Legal Case Lost Over Met Police’s Use of Live Facial Recognition (BBC News, Apr 21, 2026)
A High Court challenge to the Metropolitan Police’s use of live facial recognition in London has been dismissed, clearing the way for wider deployment as the government pushes to expand the technology across England and Wales. The ruling found the Met’s policy had enough clarity and safeguards to be lawful, but the outcome is likely to intensify the broader fight over privacy, mass surveillance, and whether police adoption is moving faster than meaningful oversight.
 

AI Company Deletes the 3 Million OKCupid Photos It Used for Facial Recognition Training (Engadget, Apr 21, 2026)
Clarifai says it deleted 3 million OKCupid photos and the facial recognition models trained on them after federal scrutiny of how the data was obtained and used.
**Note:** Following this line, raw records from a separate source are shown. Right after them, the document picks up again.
Cu 7.272 5.029 12.15
Cu -3.627 6.337 12.145
Cu 0.735 6.335 12.147
Cu 5.095 6.335 12.146
Cu -1.446 7.5 12.148
Cu 2.914 7.498 12.146
Cu 7.275 7.499 12.144
Cu -3.629 8.808 12.15
Cu 0.732 8.807 12.149
Cu 5.092 8.806 12.148
Cu -5.804 10.112 12.145
Cu -1.445 10.112 12.147
Cu 2.916 10.112 12.145
Cu -3.626 11.279 12.147
Cu 0.737 11.278 12.148
Cu 5.097 11.275 12.142
Cu 7.278 2.555 12.15
Cu 2.912 5.029 12.15
S 3.597 1.25 13.92
S 7.953 1.248 13.925
S 12.281 1.249 13.91
S 1.388 5.021 13.919
S 5.745 5.023 13.918
S 10.108 5.026 13.915
S -0.788 8.801 13.918
S 3.568 8.8 13.916
S 7.925 8.803 13.918
H 1.027 0.339 15.185
H 5.396 0.341 15.24
H 9.764 0.364 15.242
H 1.03 2.109 15.213
H 5.413 2.112 15.244
C 0.398 1.223 15.315
H 9.751 2.134 15.256
H -1.214 4.1 15.272
H 3.174 4.118 15.258
H 7.525 4.11 15.257
H -1.165 5.87 15.262
H 3.17 5.888 15.284
H 7.538 5.88 15.275
H -3.356 7.929 15.259
H 0.991 7.883 15.255
H 5.347 7.885 15.256
H -3.378 9.699 15.268
H 1.004 9.654 15.278
H 5.364 9.656 15.268
C 4.773 1.233 15.351
C 9.125 1.244 15.359
C -1.823 5.004 15.365
C 2.538 5 15.369
C 6.898 4.999 15.366
C -4.001 8.806 15.364
C 0.363 8.772 15.367
C 4.721 8.776 15.362
C -0.353 1.202 16.633
H 7.713 0.341 16.701
H 12.069 0.327 16.664
H 3.326 0.368 16.674
C 3.994 1.237 16.652
C 8.357 1.229 16.666
H -1.008 2.079 16.697
H 3.342 2.118 16.679
H 7.681 2.091 16.702
H 1.084 4.101 16.67
H 5.441 4.119 16.675
H 9.771 4.181 16.678
C -2.623 5.035 16.654
C 1.742 4.979 16.661
C 6.104 4.993 16.658
H -3.257 5.929 16.665
H 1.077 5.851 16.693
H 5.444 5.869 16.684
H -1.092 7.887 16.673
H 3.258 7.907 16.671
H 7.654 7.895 16.686
C -4.793 8.789 16.658
C -0.431 8.761 16.659
C 3.928 8.776 16.655
H -5.481 9.643 16.672
H -1.09 9.637 16.688
H 3.275 9.657 16.682
H 1.258 0.308 17.742
H 9.95 0.386 17.846
C 0.597 1.176 17.823
H 1.251 2.054 17.79
H 9.912 2.135 17.849
H 5.539 0.343 17.858
C 4.889 1.225 17.888
C 9.271 1.246 17.889
H 5.561 2.09 17.857
H -1.116 4.122 17.895
H 3.311 4.109 17.852
H 7.651 4.109 17.866
C -1.744 5.022 17.901
C 2.631 4.968 17.901
C 6.994 4.985 17.897
H -1.047 5.867 17.861
H 3.275 5.855 17.894
H 7.66 5.855 17.87
H 1.116 7.874 17.866
H 5.47 7.879 17.861
H -3.222 7.969 17.879
C -3.904 8.826 17.898
C 0.459 8.751 17.899
C 4.816 8.759 17.895
H 1.126 9.62 17.872
H 5.488 9.625 17.87
H -3.261 9.714 17.857
H 12.316 0.249 19.249
C -0.13 1.133 19.161
C 4.094 1.237 19.187
C 8.499 1.228 19.202
H 1.21 4.022 19.244
C 1.835 4.919 19.199
C 6.199 4.986 19.197
C -2.553 5.08 19.189
H -3.179 5.977 19.219
H 3.357 7.89 19.247
C -4.697 8.825 19.199
C -0.336 8.751 19.198
C 4.018 8.76 19.191
H 7.877 0.331 19.281
H 3.436 0.365 19.259
H -0.753 2.018 19.311
H 3.461 2.127 19.253
H 7.835 2.093 19.281
H 5.55 4.107 19.263
H 9.862 4.217 19.276
H 1.17 5.783 19.289
H 5.559 5.87 19.267
H -0.984 7.873 19.264
H 7.754 7.935 19.275
H -0.977 9.635 19.266
H -5.356 9.697 19.265
H 3.389 9.652 19.266
H 0.631 1.09 19.955
H 4.748 1.23 20.061
H 9.172 1.244 20.063
H 2.492 4.911 20.072
H 6.858 4.98 20.068
H -1.908 5.091 20.07
H 0.322 8.748 20.069
H 4.671 8.741 20.066
H -4.036 8.841 20.068
H -0.294 3.772 21.561
H 4.492 11.052 21.613
H 11.188 3.025 21.658
H 2.427 1.951 21.78
H 5.955 10.093 21.865
H 2.315 0.201 22.001
Al -0.043 1.273 22.122
C -0.895 3.036 22.104
C 5.408 10.977 22.206
C 1.904 1.161 22.327
H -1.012 3.426 23.121
H 5.092 10.77 23.235
H 2.186 1.279 23.381

A slab (AlC39Cu108H90S9), relaxed in r2SCAN+rVV10 with the first 54 atoms held:
247
Lattice="13.0813 0 0 -6.5407 11.3288 0 0 0 32.5" pbc="T T F"
Cu 2.907 0 6
Cu 7.267 0 6
Cu 11.628 0 6
Cu 0.727 1.259 6
Cu 5.087 1.259 6
Cu 9.448 1.259 6
Cu -1.454 2.518 6
Cu 2.907 2.518 6
Cu 7.267 2.518 6
Cu 0.727 3.776 6
Cu 5.087 3.776 6
Cu 9.448 3.776 6
Cu -1.454 5.035 6
Cu 2.907 5.035 6
Cu 7.267 5.035 6
Cu -3.634 6.294 6
Cu 0.727 6.294 6
Cu 5.087 6.294 6
Cu -1.454 7.553 6
Cu 2.907 7.553 6
Cu 7.267 7.553 6
Cu -3.634 8.811 6
Cu 0.727 8.811 6
Cu 5.087 8.811 6
Cu -5.814 10.07 6
Cu -1.453 10.07 6
Cu 2.907 10.07 6
Cu 1.454 0 8.056
Cu 5.814 0 8.056
Cu 10.174 0 8.056
Cu -0.727 1.259 8.056
Cu 3.634 1.259 8.056
Cu 7.994 1.259 8.056
Cu 1.454 2.518 8.056
Cu 5.814 2.518 8.056
Cu 10.174 2.518 8.056
Cu -0.727 3.776 8.056
Cu 3.634 3.776 8.056
Cu 7.994 3.776 8.056
Cu -2.907 5.035 8.056
Cu 1.454 5.035 8.056
Cu 5.814 5.035 8.056
Cu -0.727 6.294 8.056
Cu 3.634 6.294 8.056
Cu 7.994 6.294 8.056
Cu -2.907 7.553 8.056
Cu 1.454 7.553 8.056
Cu 5.814 7.553 8.056
Cu -5.087 8.811 8.056
Cu -0.727 8.811 8.056
Cu 3.634 8.811 8.056
Cu -2.907 10.07 8.056
Cu 1.454 10.07 8.056
Cu 5.814 10.07 8.056
Cu 8.72 0.005 10.108
Cu 2.174 1.23 10.08
Cu 6.537 1.245 10.112
Cu 10.885 1.235 10.121
Cu 0.016 2.515 10.098
Cu 4.351 2.488 10.111
Cu 8.729 2.512 10.122
Cu 2.166 3.763 10.101
Cu 6.541 3.761 10.106
Cu 10.892 3.777 10.09
Cu -0.005 5.029 10.107
Cu 4.35 5.019 10.08
Cu 8.696 5.01 10.084
Cu -2.196 6.285 10.119
Cu 2.174 6.305 10.113
Cu 6.513 6.283 10.121
Cu -0.023 7.536 10.072
Cu 4.363 7.532 10.122
Cu 8.71 7.532 10.102
Cu -2.221 8.81 10.116
Cu 2.183 8.807 10.1
Cu 6.532 8.805 10.13
Cu -4.376 10.062 10.11
Cu 0.012 10.059 10.107
Cu 4.379 10.074 10.124
Cu -2.183 11.299 10.077
Cu 0.005 0.007 10.158
Cu 5.099 1.181 12.14
Cu -1.431 2.535 12.051
Cu 2.87 2.508 12.118
Cu 7.251 2.546 12.129
Cu 5.084 3.674 12.107
Cu 2.866 5.025 12.082
Cu 0.732 6.305 12.135
Cu 9.426 6.251 12.136
Cu 7.229 7.467 12.135
Cu -1.567 7.551 12.126
Cu 0.75 8.764 12.116
Cu -1.411 9.997 12.119
Cu 2.913 10.105 12.1
Cu -3.643 11.322 12.109
Cu 11.669 0.045 12.219
Cu 0.782 1.309 12.209
Cu 9.496 1.271 12.209
Cu 0.71 3.825 12.211
Cu 9.519 3.756 12.172
Cu -1.448 5.039 12.157
Cu 7.235 5.024 12.153
Cu 5.063 6.232 12.211
Cu 2.901 7.498 12.164
Cu -3.709 8.786 12.203
Cu 5.111 8.792 12.177
Cu -5.828 10.115 12.176
Cu 0.746 11.249 12.168
S 7.962 1.234 13.893
C 1.995 1.868 13.901
S 4.529 4.76 13.947
S 8.713 4.958 13.943
S -0.236 7.75 13.915
S 3.648 8.699 13.91
S -2.167 11.134 13.908
S 7.729 8.838 13.972
H 3.016 2.167 14.171
H 1.84 0.88 14.335
S -0.115 4.485 14.293
S 11.798 0.801 14.408
H 1.338 2.585 14.372
H 0.092 9.984 14.742
H -3.707 7.048 14.948
H 5.188 1.82 15.006
H 1.571 6.067 14.965
H -2.49 5.785 15.17
C 9.524 6.009 15.237
H 4.071 6.743 15.187
C 0.157 9.002 15.206
C 4.999 0.8 15.347
H 6.395 3.962 15.263
C 5.664 4.759 15.409
C 1.186 5.163 15.44
H 6.2 5.709 15.394
C 4.229 7.796 15.408
H 1.206 8.814 15.44
H -3.459 9.078 15.45
H 1.993 4.428 15.462
H 5.305 7.973 15.493
C -4.497 9.407 15.514
H 5.355 10.002 15.467
H -4.489 10.496 15.451
H 5.959 0.343 15.582
C 8.51 0.852 15.625
H 9.594 0.938 15.581
Al -0.641 2.65 15.642
H 10.05 3.342 15.679
C 5.638 10.989 15.82
H 1.714 11.131 15.793
H 6.715 11.017 15.933
H 3.22 1.418 16.376
H -1.265 7.914 16.42
C -0.736 8.872 16.44
H -1.512 9.638 16.4
C 4.064 0.75 16.544
H 8.274 2.775 16.54
C 10.814 3.313 16.459
H 6.838 1.795 16.617
C 8.969 5.702 16.618
H 2.479 7.761 16.628
C 3.459 8.244 16.635
H 3.259 9.317 16.578
H -2.894 11.078 16.635
C 7.921 1.756 16.696
H 4.378 3.599 16.682
C 4.863 4.582 16.685
H 8.875 4.626 16.745
H 4.047 5.307 16.71
H 7.955 6.091 16.712
H 1.701 2.847 16.768
H -2.094 4.336 16.77
C 0.595 5.427 16.82
H 0.054 6.377 16.796
H 7.951 7.835 16.825
C 7.929 8.92 16.794
H 6.877 9.197 16.817
H 1.162 1.195 16.853
C 0.816 2.227 16.912
C 11.481 0.07 17.12
H 11.317 1.144 17.111
H -0.157 4.674 17.054
H 3.94 10.967 17.15
H 10.402 2.79 17.322
H -2.168 6.086 17.463
C -3.217 6.252 17.728
C 0.055 8.991 17.739
H 0.654 9.906 17.71
H 5.202 2.094 17.781
H -3.324 7.334 17.789
H 0.777 8.172 17.787
C 4.755 1.102 17.859
H 0.468 2.395 17.939
H 6.575 4.043 17.862
H 2.17 4.488 17.943
C 5.74 4.745 17.924
H 6.191 5.743 17.907
H 2.304 6.226 17.886
C 4.182 7.937 17.939
H 5.197 8.338 17.879
H -3.364 9.343 17.903
H 5.591 0.413 18.022
C 1.586 5.411 17.979
H 4.306 6.86 18.044
C -4.442 9.497 18.015
H -4.581 10.58 18.02
H 9.412 1.21 18.136
C 8.326 1.272 18.091
H 7.969 0.246 18.235
H 0.176 0.047 18.328
C 5.669 11.094 18.425
H 5.651 10.027 18.635
H 2.956 1.724 18.907
H -1.417 8.073 19.043
C -0.802 8.976 18.996
H 3.239 9.55 19.04
H -1.476 9.833 19.032
C 3.823 1.076 19.065
H 8.191 3.166 19.135
H 9.903 4.561 19.067
C 9.595 5.609 19.081
C 7.847 2.137 19.248
C 4.998 4.551 19.241
C 3.465 8.488 19.164
H 3.449 0.072 19.264
H 6.76 2.156 19.326
H 4.492 3.586 19.276
C 0.875 5.502 19.323
H 8.531 5.635 19.333
H 2.517 7.973 19.335
C -4.888 8.914 19.349
H 11.634 1.598 19.436
H 4.234 5.318 19.39
H 0.289 6.421 19.402
H 8.312 7.831 19.367
H 0.186 4.662 19.451
C 11.616 0.518 19.611
H 7.146 9.132 19.557
H 10.579 0.233 19.799
H -2.94 6.109 19.884
H -0.183 9.005 19.896
H 4.341 1.414 19.966
H 5.685 4.6 20.089
H 4.07 8.377 20.067
H 8.241 1.761 20.195
H 1.582 5.484 20.154
H -4.298 9.324 20.173
H 12.183 0.318 20.523

Relaxed structures from a DFT study of H on O's site in ZrO2 (P42/nmc)

They can include metastable forms and reference structures, such as a clean host or a free molecule. Learned potentials proposed many of the starting structures, and made any amorphous part.

A periodic cell (HO39Zr20, charge -1), relaxed in r2SCAN:
60
Lattice="3.6008 7.2017 -5.2272 3.6008 7.2017 5.2272 7.2017 -3.6008 -5.2272" pbc="T T T"
O 9.877 2.648 -8.079
O 8.107 4.503 -7.583
Zr 9.902 4.528 -6.571
Zr 6.285 4.504 -6.527
O 6.306 2.704 -5.522
O 9.919 2.735 -5.505
O 6.215 6.299 -5.519
O 9.939 6.311 -5.504
O 13.594 9.878 -5.526
O 8.11 0.926 -4.985
O 4.508 4.479 -4.984
O 8.086 4.522 -4.976
O 8.082 8.092 -4.96
O 11.742 8.114 -4.966
Zr 8.092 -1.062 -4.022
Zr 4.466 6.462 -4.023
Zr 4.502 2.731 -3.935
Zr 8.116 2.673 -3.936
Zr 8.084 6.289 -3.897
Zr 11.7 6.312 -3.922
Zr 8.096 9.901 -3.922
Zr 11.719 9.915 -3.92
O 6.296 -0.862 -2.853
O 2.699 2.676 -2.908
O 6.31 2.695 -2.915
O 9.914 2.717 -2.905
O 6.308 6.294 -2.864
O 9.891 6.279 -2.898
O 6.332 9.91 -2.868
O 9.911 9.905 -2.908
O 4.514 8.103 -2.398
O 11.693 8.075 -2.372
O 8.122 11.714 -2.374
O 4.531 0.908 -2.35
O 8.128 0.943 -2.35
O 4.491 4.446 -2.349
O 8.084 4.496 -2.347
O 8.123 8.096 -2.347
Zr 2.758 0.914 -1.312
Zr 6.344 0.902 -1.342
Zr 2.689 4.539 -1.318
Zr 6.276 4.505 -1.343
Zr 9.871 4.489 -1.291
Zr 6.328 8.08 -1.336
Zr 9.936 8.107 -1.3
Zr 6.322 11.659 -1.33
O 2.635 2.712 -0.296
O 6.299 2.703 -0.293
O 6.282 6.295 -0.275
O 10.021 6.31 -0.293
O 6.302 9.876 -0.278
H 1.14 0.902 0.225
O 4.467 4.499 0.261
O 8.108 4.51 0.257
O 4.51 8.106 0.288
O 8.129 8.078 0.254
Zr 4.506 6.303 1.303
Zr 8.125 6.308 1.324
O 6.326 6.313 2.33
O 4.51 8.092 2.992

A periodic cell (HO39Zr20, charge -1), relaxed in r2SCAN:
60
Lattice="3.6008 7.2017 -5.2272 3.6008 7.2017 5.2272 7.2017 -3.6008 -5.2272" pbc="T T T"
O 9.823 2.708 -8.07
O 7.949 4.458 -7.616
Zr 9.814 4.548 -6.656
Zr 6.197 4.471 -6.388
O 9.648 6.357 -5.764
O 6.304 2.566 -5.455
O 9.836 2.813 -5.439
O 6.185 6.385 -5.441
O 13.802 9.735 -5.368
O 8.123 0.937 -4.982
O 7.968 4.504 -5
O 11.619 8.037 -5.004
O 8.025 8.208 -5.03
O 4.816 4.388 -4.65
Zr 8.036 -0.913 -4.02
Zr 4.563 2.48 -4.029
Zr 8.149 6.357 -4.034
Zr 8.074 2.726 -3.916
Zr 11.678 9.882 -3.937
Zr 11.872 6.309 -3.827
Zr 4.518 6.185 -3.741
Zr 8.088 9.922 -3.748
O 6.227 -1.299 -3.178
O 9.954 6.545 -3.146
O 9.899 2.559 -2.827
O 2.867 2.677 -2.814
O 6.254 2.781 -2.797
O 6.411 6.32 -2.824
O 6.187 9.789 -2.84
O 9.942 9.778 -2.832
O 7.897 0.657 -2.498
O 8.264 4.643 -2.52
O 4.565 0.771 -2.445
O 11.809 8.038 -2.38
O 8.093 8.132 -2.364
O 4.495 7.959 -2.344
O 4.541 4.761 -2.058
O 8.023 11.437 -2.082
Zr 2.788 0.891 -1.352
Zr 6.529 4.488 -1.391
Zr 9.967 7.99 -1.402
Zr 6.042 11.685 -1.378
Zr 9.859 4.22 -1.261
Zr 6.289 8.067 -1.347
Zr 6.321 1.148 -1.204
Zr 2.717 4.533 -1.172
O 10.222 6.154 -0.527
O 2.445 2.594 -0.292
O 6.195 6.223 -0.172
O 6.383 9.887 -0.196
O 6.086 2.889 -0.086
O 8.199 4.501 0.183
O 8.155 7.89 0.171
O 4.463 8.196 0.233
H 0.815 0.793 0.4
O 4.092 4.503 0.557
Zr 4.43 6.405 1.246
Zr 7.93 6.192 1.374
O 6.165 6.239 2.431
O 4.476 8.115 2.882

A periodic cell (HO39Zr20, charge -3), relaxed in r2SCAN:
60
Lattice="3.6008 7.2017 -5.2272 3.6008 7.2017 5.2272 7.2017 -3.6008 -5.2272" pbc="T T T"
O 9.915 2.579 -8.138
O 8.121 4.377 -7.558
Zr 9.92 4.489 -6.589
Zr 6.264 4.481 -6.546
O 6.184 6.276 -5.551
O 13.619 9.895 -5.579
O 6.291 2.657 -5.527
O 9.923 2.685 -5.544
O 9.976 6.259 -5.511
O 8.094 0.844 -5.046
O 4.501 4.467 -4.952
O 8.072 4.481 -4.963
O 11.757 8.109 -4.969
O 8.179 8.008 -4.943
Zr 8.1 -1.237 -4.124
Zr 4.488 6.542 -4.082
Zr 11.685 6.311 -3.995
Zr 8.097 2.594 -3.937
Zr 4.454 2.753 -3.899
Zr 8.053 6.229 -3.875
Zr 8.045 9.849 -3.929
Zr 11.708 9.912 -3.923
O 9.9 2.522 -2.99
O 2.609 2.621 -2.876
O 6.288 2.659 -2.942
O 6.275 6.16 -2.897
O 9.921 6.244 -2.884
O 9.902 9.837 -2.916
O 6.283 -0.926 -2.845
O 6.288 9.881 -2.839
O 4.506 8.024 -2.397
O 11.685 8.067 -2.396
O 4.476 0.862 -2.341
O 8.066 0.969 -2.331
O 4.47 4.272 -2.264
O 8.119 4.442 -2.34
O 8.091 8.031 -2.337
O 8.101 11.607 -2.336
Zr 6.268 11.683 -1.37
Zr 2.62 0.937 -1.263
Zr 6.268 0.859 -1.345
Zr 2.667 4.495 -1.329
Zr 6.294 4.466 -1.316
Zr 9.962 4.549 -1.271
Zr 6.305 8.116 -1.312
Zr 9.943 8.094 -1.321
H 0.886 1.332 -0.421
O 6.316 2.642 -0.314
O 6.261 6.298 -0.325
O 6.24 9.898 -0.269
O 2.869 2.732 -0.235
O 9.708 6.363 -0.249
O 4.509 8.082 0.229
O 4.581 4.466 0.304
O 8.018 4.477 0.272
O 7.984 8.13 0.294
Zr 4.54 6.275 1.278
Zr 8.138 6.32 1.307
O 6.34 6.12 2.296
O 4.493 7.822 2.809

A periodic cell (HO39Zr20, charge +3), relaxed in r2SCAN:
60
Lattice="3.6008 7.2017 -5.2272 3.6008 7.2017 5.2272 7.2017 -3.6008 -5.2272" pbc="T T T"
O 9.817 2.673 -8.042
O 8.021 4.509 -7.631
Zr 9.865 4.545 -6.594
Zr 6.23 4.64 -6.472
H 7.781 -1.1 -6.073
O 6.949 -1.231 -5.546
O 6.292 2.757 -5.533
O 9.85 2.763 -5.492
O 9.972 6.342 -5.5
O 5.985 6.496 -5.408
O 13.766 9.993 -5.445
O 8.008 4.65 -5.056
O 8.103 8.134 -5.057
O 8.057 0.986 -4.96
O 4.488 4.405 -4.958
O 11.869 8.135 -4.941
Zr 4.515 2.533 -4.002
Zr 8.022 2.82 -4.01
Zr 11.702 6.283 -3.914
Zr 8.075 6.386 -3.905
Zr 8.093 9.88 -3.885
Zr 11.696 9.939 -3.942
Zr 4.445 6.116 -3.806
Zr 8.131 -0.683 -3.727
O 6.259 -0.923 -2.908
O 2.75 2.669 -2.865
O 6.257 2.671 -2.889
O 9.834 2.706 -2.883
O 9.822 6.277 -2.855
O 9.907 9.783 -2.889
O 6.298 6.285 -2.817
O 6.337 9.96 -2.773
O 4.483 8.099 -2.578
O 7.995 4.459 -2.47
O 4.517 0.86 -2.442
O 8.045 8.118 -2.406
O 8.116 11.733 -2.366
O 8.108 0.875 -2.306
O 4.457 4.567 -2.342
O 11.686 7.949 -2.33
Zr 9.769 4.35 -1.5
Zr 2.757 0.933 -1.434
Zr 6.215 8.028 -1.372
Zr 9.878 8.187 -1.376
Zr 6.284 0.931 -1.309
Zr 2.628 4.513 -1.257
Zr 6.256 4.501 -1.329
Zr 6.363 11.638 -1.227
O 2.411 2.563 -0.187
O 6.348 2.731 -0.249
O 6.241 6.261 -0.197
O 6.381 9.776 -0.237
O 4.349 4.443 0.25
O 8.224 4.541 0.15
O 8.359 7.892 0.179
O 4.479 8.089 0.184
Zr 4.432 6.287 1.273
Zr 8.001 6.219 1.375
O 6.251 6.332 2.408
O 4.477 8.126 2.867

A periodic cell (HO39Zr20, charge +3), relaxed in r2SCAN:
60
Lattice="3.6008 7.2017 -5.2272 3.6008 7.2017 5.2272 7.2017 -3.6008 -5.2272" pbc="T T T"
O 9.819 2.628 -8.017
O 8.062 4.549 -7.602
Zr 6.271 4.505 -6.478
Zr 9.906 4.522 -6.544
O 6.297 2.679 -5.484
O 9.923 2.704 -5.476
O 10.005 6.324 -5.475
O 6.083 6.38 -5.405
O 13.751 10.015 -5.402
O 8.121 0.977 -4.976
O 4.485 4.401 -4.986
O 8.065 4.568 -5.025
O 8.091 8.087 -5.028
O 11.829 8.157 -4.984
Zr 4.514 2.571 -3.952
Zr 8.099 2.781 -3.943
Zr 8.064 6.318 -3.878
Zr 11.716 6.336 -3.949
Zr 11.674 9.918 -3.883
Zr 8.126 -0.707 -3.794
Zr 4.454 6.096 -3.784
Zr 8.121 9.824 -3.837
O 6.296 2.679 -2.865
O 9.838 6.225 -2.868
O 6.306 -0.897 -2.828
O 2.753 2.635 -2.848
O 9.939 2.859 -2.848
O 6.284 6.285 -2.812
O 6.339 9.926 -2.784
O 9.909 9.867 -2.822
O 4.481 8.077 -2.522
O 4.61 0.866 -2.418
O 8.173 0.92 -2.378
O 4.453 4.514 -2.382
O 7.978 4.478 -2.421
O 11.66 7.953 -2.361
O 8.088 8.075 -2.368
O 8.131 11.743 -2.402
H 11.705 5.621 -1.4
Zr 2.916 0.839 -1.336
Zr 6.379 0.905 -1.3
Zr 2.612 4.441 -1.27
Zr 6.225 4.437 -1.308
Zr 9.675 4.451 -1.338
Zr 6.254 8.035 -1.311
Zr 9.893 8.025 -1.271
Zr 6.394 11.68 -1.236
O 2.384 2.515 -0.186
O 6.32 2.676 -0.21
O 6.199 6.209 -0.228
O 10.153 6.167 -0.205
O 6.297 9.847 -0.24
O 4.355 4.348 0.209
O 8.113 4.487 0.209
O 8.135 7.974 0.204
O 4.509 8.074 0.313
Zr 4.461 6.162 1.205
Zr 8.078 6.254 1.371
O 6.248 6.449 2.378
O 4.493 8.388 3.301

A periodic cell (HO39Zr20, charge +3), relaxed in HSE06:
60
Lattice="3.6008 7.2017 -5.2272 3.6008 7.2017 5.2272 7.2017 -3.6008 -5.2272" pbc="T T T"
O 9.848 2.669 -8.005
O 8.134 4.517 -7.591
Zr 6.298 4.422 -6.573
Zr 9.977 4.591 -6.583
H 4.831 6.521 -6.054
O 6.291 2.653 -5.52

The move follows the FTC’s late-March settlement with OkCupid over sharing user photos and demographic data without proper disclosure, reinforcing that undisclosed AI training uses can quickly become a privacy and consumer protection problem.
 

Industry Applauds Greece for ‘Common Sense’ Suspension of EES Checks (Travel Weekly, Apr 21, 2026)
Greece’s decision to suspend biometric Entry/Exit System checks for UK travellers is being welcomed across the travel industry as a practical move to ease border disruption after early EES rollout problems brought long queues and missed flights. The report also notes lingering uncertainty over how the change will work in practice, even as UK government travel advice was updated to say Greek authorities indicated they will not collect fingerprints and photos from UK travellers under EES.